Not sure if there is a GCC configure
option/flag I'm missing. Configure command used:
CC=x86_64-mlfs-linux-musl-gcc \
CXX=x86_64-mlfs-linux-musl-g++ \
AR=x86_64-mlfs-linux-musl-ar \
AS=x86_64-mlfs-linux-musl-as \
RANLIB=x86_64-mlfs-linux-musl-ranlib \
LD=x86_64-mlfs-linux-musl-ld \
STRIP=x86_64-mlfs-linux-musl-strip \
CFLAGS="-L/lib -L/usr/lib -L/opt/gnu/lib -I/opt/gnu/include" \
CXFLAGS="-L/lib -L/usr/lib -L/opt/gnu/lib -I/opt/gnu/include" \
SED=sed libat_cv_have_ifunc=no \
../configure --prefix=/opt/gnu \
--build="x86_64-pc-linux-musl" \
--with-system-zlib \
--with-isl \
--with-linker-hash-style=gnu \
--enable-languages=c,c++ \
--enable-threads=posix \
--enable-clocale=generic \
--enable-tls \
--enable-libstdcxx-time \
--enable-fully-dynamic-string \
--enable-default-pie \
--enable-default-ssp \
--enable-linker-build-id \
--enable-checking=release \
--enable-cloog-backend \
--enable-__cxa_atexit \
--enable-lto \
--enable-plugins \
--disable-libstdcxx-pch \
--disable-nls \
--disable-multilib \
--disable-bootstrap \
--disable-symvers \
--disable-libsanitizer \
--disable-libssp \
--disable-libmpx \
--disable-libmudflap \
--disable-fixed-point \
--disable-sjlj-exceptions \
--disable-werror --with-arch=x86-64 \
--with-mpc=/opt/gnu --with-gmp=/opt/gnu --with-mpfr=/opt/gnu \
--with-ld=/opt/gnu/bin/ld \
--with-build-time-tools=/opt/gnu/bin --with-boot-ldflags="-L/lib"
--with-pkgversion="CMLFS 1.0"
Removing this option --with-boot-ldflags="-L/lib"
yields the same issue
Rebuilt CMLFS with gmp, mpfr and mpc in /usr
instead of /opt/gnu
and with cross-tools
and cgnutools
merged. GCC in llvmtools
seems useless. Now GCC wont build, due to conflicting headers.
Not sure if the new cgnutools
or llvmtools
is at fault... or if gmp, mpfr, and mpc should really be installed in /opt/gnu
?
Attempted to build GCC with an old backup (version 1.0) of cgnutools
, cross-tools
, and llvmtools
. No Change. Reverting back to version 1.1 (cross-tools+cgnutools merged).
This time I add gmp, mpfr, and mpc sources to root of GCC sources.
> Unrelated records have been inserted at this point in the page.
Computed values

trigonal TlGeP (space group P3m1); LDA; 589 nm reflectivity: 42.67 %; n(589 nm): 3.683; 589 nm extinction coefficient: 1.941; n(193 nm): 0.942; 193 nm extinction coefficient: 2.397
51R-SiC (space group R3m); r2SCAN; electron effective mass m*: 0.47 m0 [expt.: SiC (phase not stated): electron mass = 0.6 m_e (mean value)]
rhombohedral intermetallic Ni2AgSn4 (space group R-3m); PET-OMat-S (machine-learned potential); V/N: 20.5 A^3/atom
rhombohedral rubidium bismuth chloride (RbBiCl6) (space group R-3m), in the CsBiCl6 lattice; GW (G0W0 from HSE06); theoretical band gap E_g: 3.58 eV
BaCu2O2 (space group I41/amd), +3% biaxial strain in the (110) plane, other dimensions held; HSE06; theoretical smallest valence-to-conduction band gap at the same k-point: 2.861 eV; average in-plane normal stress (+ tensile, − compressive): 4.514 GPa
tetragonal cadmium hafnium fluoride (CdHfF6) (space group P4/mmm), ordering with P4/mmm symmetry, 33% of pairs unlike; r2SCANh; E_onset (α = 10 μm⁻¹): 7.206 eV; 589 nm reflectivity: 2.725 %; n(589 nm): 1.395; 589 nm extinction coefficient: 0.000; n(193 nm): 1.608; 193 nm extinction coefficient: 0.047
rhombohedral Al7PAs4Sb2 (space group R3m); LDA (remark: doubtful: it includes the strain energy of another functional's geometry); formation energy per atom: -0.35 eV per atom
MnSi (space group Pm-3m); r2SCAN; bulk elastic modulus: 254 GPa [expt.: MnSi (P213): bulk modulus = 164 GPa]
triclinic C10H6Se2 (space group P-1), at 1.5 GPa; r2SCAN+rVV10; V/N: 10.6 A^3/atom [expt.: C10H6Se2 (P-1) at ambient pressure: volume = 12.25 Å³/atom (298 K, diffraction)]
hexagonal intermetallic Co7Pd (space group P-6m2), +1% biaxial (10-10) strain at constant perpendicular cell length; PBEsol; average nearest-neighbor distance: 2.474 Å; shortest bond length from Co to its first coordination sphere: 2.431 Å; longest Co bond length in the first coordination shell: 2.638 Å
trigonal Nb3TiCN3 (space group P3m1), +1.6% equibiaxial strain in (0001); r2SCAN; V/N: 10.9 A^3/atom
Mn2Fe3Co2 (space group Cm), +1.8% shear strain between [010] and [001]; PBEsol; average nearest-neighbor distance: 2.386 Å; shortest bond length from Fe to its first coordination sphere: 2.383 Å; longest Fe bond length in the first coordination shell: 2.424 Å
tetragonal intermetallic MgPd2Ag (space group P4/mmm); r2SCAN+D3(BJ); N(E) within ~0.2 eV of E_F: 0.246 states/eV per atom; average Fermi velocity: 8.123 10⁵ m/s
BaRuPF (space group P4/nmm), +2% uniaxial strain along [100]; HSEsol; N(E) within ~0.2 eV of E_F: 0.130 states/eV per atom
trigonal AlGa7Se5S3 (space group P3m1), +0.75% equibiaxial strain in (0001); r2SCAN+D3(BJ); V/N: 23.6 A^3/atom
monoclinic tin cadmium oxide (Sn2CdO3) (space group P21/m), in the Sn2ZnO3 lattice; rev-vdW-DF2; N(E) within ~0.4 eV of E_F: 0.123 states/eV per atom
HfVSi4C6 (space group Cm); HSE06 (remark: doubtful); theoretical band gap E_g: 1.01 eV
LaNiSn (space group P63/mmc); rMS-RPBEl; V/N: 23.8 A^3/atom
CaIrO3-type Al2O3, at 6 GPa; PBEsol; electron effective mass m*: 0.37 m0
TiCo2Si6 (space group P-3m1); LAK (remark: doubtful: it includes the strain energy of another functional's geometry); formation energy per atom: -0.18 eV per atom
PuIr2Si2 (space group P4/nmm), +2.25% uniaxial strain along [110]; PBEsol (remark: not the ground state); V/N: 16.6 A^3/atom
trigonal barium manganese osmium oxide (BaMnOsO6) (space group P-31c); PBEsol; highest spin moment of any atom: 2.381 μB; energy difference ΔE with respect to the P312 ordered configuration: -0.169 meV per atom
monoclinic strontium gold oxide (SrAuO2) (space group C2/m), ε = -1.5% along [010], all other strain components zero; HSE06 (remark: doubtful: the k-points may have missed a band edge, or a crossing of bands); theoretical band gap E_g: 3.00 eV
trigonal intermetallic In2AgAu3Sn3 (space group P3m1), +2.25% [11-20]/[0001] shear strain; PBEsol; E_strain: 0.278 meV per atom; shear stress component: 0.250 GPa
hexagonal barium strontium iodide (Ba2SrI6) (space group P-62m), +1.6% uniaxial deformation along [11-20]; vdW-DF-cx; V/N: 39.3 A^3/atom
tetragonal Ag2NaGeSi (space group I4mm); PBEsol; formation energy per atom: 0.01 eV per atom
tetragonal Sn2CdSe2Te (space group I4/mmm); LDA; formation energy per atom: -0.40 eV per atom
monoclinic tungsten tantalum carbide (W2Ta2C3) (space group C2/m); MACE-MPA-0 (machine-learned potential); bulk elastic modulus: 297 GPa
monoclinic intermetallic Pt4CuAl3 (space group P2/m); EAM (force field) (remark: doubtful: it relaxed to a cell whose proportions differ from the given one's by over 8%); modulus of rigidity (Hill average): 51.22 GPa; polycrystalline Young's modulus (Hill): 140.7 GPa; Poisson's ratio from the Hill-averaged bulk and shear moduli: 0.373; polycrystalline P-wave velocity: 4.383 km/s; speed of sound (shear waves, polycrystal): 1.973 km/s; θ_D^el: 271.1 K
tetragonal intermetallic Pt9AuSn2 (space group P4/mmm), +3% equibiaxial strain in (001); HSE06; theoretical band gap E_g: 0.00 eV
rhombohedral KLi2AsI6 (space group R-3); MACE-MPA-0 (machine-learned potential); bulk elastic modulus: 9 GPa
α-NbO2, at 1.5 GPa; PET-MAD-S 1.6 (machine-learned potential); lowest zone-center optical phonon frequency (negative if imaginary): 56.11 cm^-1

Now build is working just like before in the first successful build.
Does this mean gmp, mpfr and mpc must either have sources in the GCC source tree OR be installed in the same prefix as GCC?
Remove --with-system-zlib
from GCC's configuration (this will force GCC to use the included/bundled zlib
found in $GCC_SOURCE_DIR/zlib
).
Remove
--with-system-zlib
from GCC's configuration (this will force GCC to use the included/bundledzlib
found in$GCC_SOURCE_DIR/zlib
).
So did you try that yet?
Yes it does build (if GCC uses bundled zlib), but doesn't the system now have like 2 sets of zlib (system installed and built-in for GCC)?
I am currently preparing a 3rd build of CMLFS, as last build was missing way too many headers and static libraries. System can build and boot, but some packages fail to build in bmlfs (i.e. mesa looking for llvm headers).
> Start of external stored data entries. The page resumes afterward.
First-principles data

Q: What does DFT-HSE06 give for the (001) face of intermetallic MgZnGa (C2/m) (14.8 Å film)?
A: The mean density of states in a window of roughly ±0.2 eV centred on EF is 0.248 states/eV per atom.

Task: estimate the DFT-PBEsol result for a substitutional Bi impurity at the Sn site (BiSn) in SnSi₂As₄ (P-42m) (1 in 4).
Answer: substitutional energy 0.76 eV

Task: estimate the PET-OMat-S (machine-learned potential) result for the (110) surface of Ca2Ni3O8 (C2/m) (5.0 Å film).
Answer: surface formation energy 0.77 J/m²

Task: estimate the WC result for magnesium mercury zinc telluride (MgHgZnTe₃) (Cm).
Answer: theoretical width of the largest electronic gap close to EF 0.885 eV and theoretical occupied-unoccupied gap 0.885 eV

Q: What does r2SCAN+D3(BJ) give for TaNbSn₃S₇Se₃ (Cm)?
A: The E_form is -0.74 eV/atom.

Q: What does DFT-PBEsol give for a neutral Mn antisite on the Au site (MnAu) (site 3 of 3) in intermetallic MnAu₃ (Fmmm) (32-atom cell)?
A: The average outward relaxation of the first-neighbor shell around the defect is -0.035 Å and the maximum atomic displacement in the host lattice is 0.080 Å.

Q: What does r2SCAN+D3(BJ) give for a sheet of Na₂H₆PtO₆ (P-3) (1 layer)?
A: The VBM depth below vacuum is 5.21 eV.

Task: estimate the DFT-HSE06 result for a substitutional Ge impurity at the Ga site (GeGa) in intermetallic YPdGa₂ (Cmcm) (1 in 16).
Answer: mean density of states in a window of roughly ±0.4 eV centred on EF 0.307 states/eV per atom

Task: estimate the DFT-HSE06 result for the (11-20) face of ordered In₀.₂Ga₀.₈P₀.₈As₀.₂ (R3m) (3.9 Å film).
Answer: VBM depth below vacuum 5.96 eV

Task: estimate the DFT-HSE06 result for Ta substituting for Y in CaYPd4Al2 (P-6m2) (1 in 4).
Answer: mean density of states in a window of roughly ±0.4 eV centred on EF 0.430 states/eV per atom

Task: estimate the DFT-r2SCAN result for the (100) face of scandium silver arsenide (ScAgAs₂) (P4/nmm) (9.6 Å film).
Answer: mean density of states in a window of roughly ±0.2 eV centred on EF 0.284 states/eV per atom

Task: estimate the DFT-r2SCAN result for a neutral Mg antisite on the Sn site (MgSn) in intermetallic MgYSn₂ (P4/mmm) (32-atom cell, from the pure elements).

Strangely GCC fails to build during chroot... unless I wait at the end, after building all packages for the final system.
I recently acquired a new (to me) motherboard as lately I am having issues with compressing archives with tar/gzip/bzip/xz. Upgraded from an AMD Athlon X2 7750 BE (with 4GB DDR2) to an i3-3220 with 8GB of DDR3. But sadly, I still have the same issue (but not as frequent). Of course, issue goes away if I do a system reboot.
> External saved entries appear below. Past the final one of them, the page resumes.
Calculated properties

PBE run on MgB₂TiO₆ (space group R-3, #148), (11-20) biaxial strain, ε = -0.8% finished: cell length a = 4.668 Å, c-axis lattice parameter = 14.65 Å, mass density = 3.400 g/cm3, average nearest-neighbor distance = 1.518 Å, shortest bond length from O to its first coordination sphere = 1.385 Å, maximum first-shell bond length around oxygen = 1.387 Å
PBEsol run on ordered ZnSn₀.₅Ge₀.₅O₃ (space group R3, #146) finished: effective mass of electrons = 0.18 m0
SevenNet-l3i5+D3(BJ) (machine-learned potential) run on ZrGeO₄ (space group Cmmm, #65) (remark: without LO-TO splitting) finished: maximum zone-center phonon frequency (no LO-TO splitting) = 759 cm^-1 [measured: ZrGeO4 (I41/a): highest zone-centre phonon 802 cm⁻¹ (powder, Raman spectroscopy)]
PW91 run on Cd₂AsCl (space group P3m1, #156), +2.4% biaxial strain parallel to (0001), zero out-of-plane strain (remark: doubtful) finished: strain energy E_s = 8.283 meV per atom
PBEsol run on Co₃Pd (space group P-3m1, #164) finished: cell volume per atom = 12 A^3/atom
PBEsol run on NiAl₂ (space group I4/mmm, #139), (001) biaxial strain, ε = +0.5% finished: lowest q = 0 optical phonon frequency ν_opt (minus sign if imaginary) = 203.3 cm^-1
PBEsol run on VMoB4 (space group Pmmm) finished: mass density = 6.420 g/cm3, average nearest-neighbor distance = 1.927 Å, cell length a = 3.023 Å, length of lattice vector b = 3.101 Å, c-axis lattice parameter = 5.245 Å, mean bond length between the V site and its 12 nearest neighbours = 2.324 Å
PET-OMat-S (machine-learned potential) run on MnPtGa (space group P6₃/mmc, #194), uniaxial ε_[1-100] = +1%, ε_⊥ = 0 finished: strain energy E_s = 1.007 meV per atom, σ (uniaxial, tension positive) = 2.127 GPa
PBEsol run on beta′-TaRu, +2% biaxial strain parallel to (110), zero out-of-plane strain finished: DOS within ~0.2 eV of E_F = 1.011 states/eV per atom, avg. Fermi velocity v_F = 4.843 10⁵ m/s, strain energy E_s = 20.72 meV per atom, mean biaxial stress (tension positive) = 10.65 GPa
PBE run on Li₃Te₄TaO₁₂ (space group P1, #1), (001) biaxial strain, ε = -0.75% finished: cell length a = 5.632 Å, length of lattice vector b = 6.525 Å, c-axis lattice parameter = 8.032 Å, mass density = 5.171 g/cm3, average nearest-neighbor distance = 1.914 Å, shortest bond length from Li to its first coordination sphere = 1.895 Å
PET-OMAD-S (machine-learned potential) run on Si₅Ge₇ (space group Cm, #8), pressure: 1 GPa finished: cell volume per atom = 21 A^3/atom
LDA run on MoTe2, sheet finished: hole eff. mass (directional harmonic avg.) = 0.657 m0
rSCAN run on Mg₂PbPBr₃ (space group P4/mmm, #123) finished: DOS within ~0.2 eV of E_F = 0.083 states/eV per atom
PET-OMAD-S (machine-learned potential) run on Ga5AlN6 (space group Cm) finished: bulk modulus B_0 = 185 GPa
PBE run on ordered ZnS₀.₂₅Se₀.₂₅Te₀.₅ (space group Pm, #6), pressure: 0.5 GPa finished: cell length a = 6.801 Å, length of lattice vector b = 4.143 Å, c-axis lattice parameter = 7.172 Å, mass density = 5.158 g/cm3, average nearest-neighbor distance = 2.464 Å, mean bond length between the Zn site and its 4 nearest neighbours = 2.545 Å
PBE run on LaLuO₃ (space group P3m1, #156), -2.4% biaxial strain parallel to (0001), zero out-of-plane strain (remark: doubtful) finished: shortest bond length from Lu to its first coordination sphere = 2.156 Å
PET-OMat-S (machine-learned potential) run on Cu₂CdSnO₄ (space group P-3m1, #164), (0001) biaxial strain, ε = +0.75% finished: cell volume per atom = 15 A^3/atom
PET-OMAD-S (machine-learned potential) run on ordered Ge₀.₈Si₀.₂ (space group C2/m, #12) finished: enthalpy of formation = 0.0 eV per atom
PBEsol run on layered hexagonal AlN (space group P63/mmc) finished: cell volume per atom = 10 A^3/atom [measured: AlN (P63mc): volume 10.43 Å³/atom (diffraction)]
PBEsol run on MgO finished: cell volume per atom = 9 A^3/atom [measured: volume 9.34 Å³/atom (296 K, diffraction)]
PBE run on ordered Zn₂Ge₀.₅Si₀.₅O₄ (space group I-4, #82) (remark: doubtful) finished: hole eff. mass (directional harmonic avg.) = 3.232 m0
PBE run on Tb₂Fe₂In (space group C2/c, #15) (remark: 4f levels left out) finished: computed lowest unoccupied minus highest occupied band energy on the Brillouin-zone sampling grid (can exceed the band gap, 0 if smaller than 0.1 eV) = 0.00 eV
HSE06@PBE run on tetragonal BaC2 (space group I4/mmm) finished: computed minimum direct band gap = 3.360 eV
PBE run on α-quartz GeO₂ finished: E − E(P3221) = 0.00 meV per atom
LDA run on Cd₃CS (space group Pmmm, #47) (remark: doubtful: it includes the strain energy of another functional's geometry) finished: enthalpy of formation = 0.5 eV per atom
PBEsol run on Bi₂FeAlO₆ (space group R-3, #148), +2% biaxial strain parallel to (0001), zero out-of-plane strain (remark: doubtful) finished: effective mass of electrons = 2.18 m0
MS2 run on Na₂KTlF₆ (space group Fm-3m, #225) finished: effective mass of electrons = 0.65 m0
r2SCAN run on ordered InP₀.₅As₀.₂₅Sb₀.₂₅ (space group P-42m, #111) finished: cell length a = 6.115 Å, c-axis lattice parameter = 6.128 Å, mass density = 5.203 g/cm3, average nearest-neighbor distance = 2.623 Å
PBE run on TiWN₂ (space group R-3m, #166) finished: cell volume per atom = 10 A^3/atom
PBE run on SrLaInO₄ (space group I4mm, #107) (remark: without LO-TO splitting) finished: maximum zone-center phonon frequency (no LO-TO splitting) = 687 cm^-1
MS2 run on CuAu-ordered CuInTe2 (space group P-4m2) finished: enthalpy of formation = -0.2 eV per atom [measured: CuInTe2 (I-42d): formation enthalpy -0.2775 eV/atom]
PBEsol run on LiScBiNbO₆ (space group Pm, #6) finished: cell volume per atom = 13 A^3/atom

So i have my CMLFS (build 2) running on the i3 machine. Decided to continue building B[C]MLFS to see any issues with CMLFS before patching builds for system LLVM & GCC. Host has a LLVM installation that I patched in the missing headers and static libraries and got a GCC build without hacking makefiles during build time.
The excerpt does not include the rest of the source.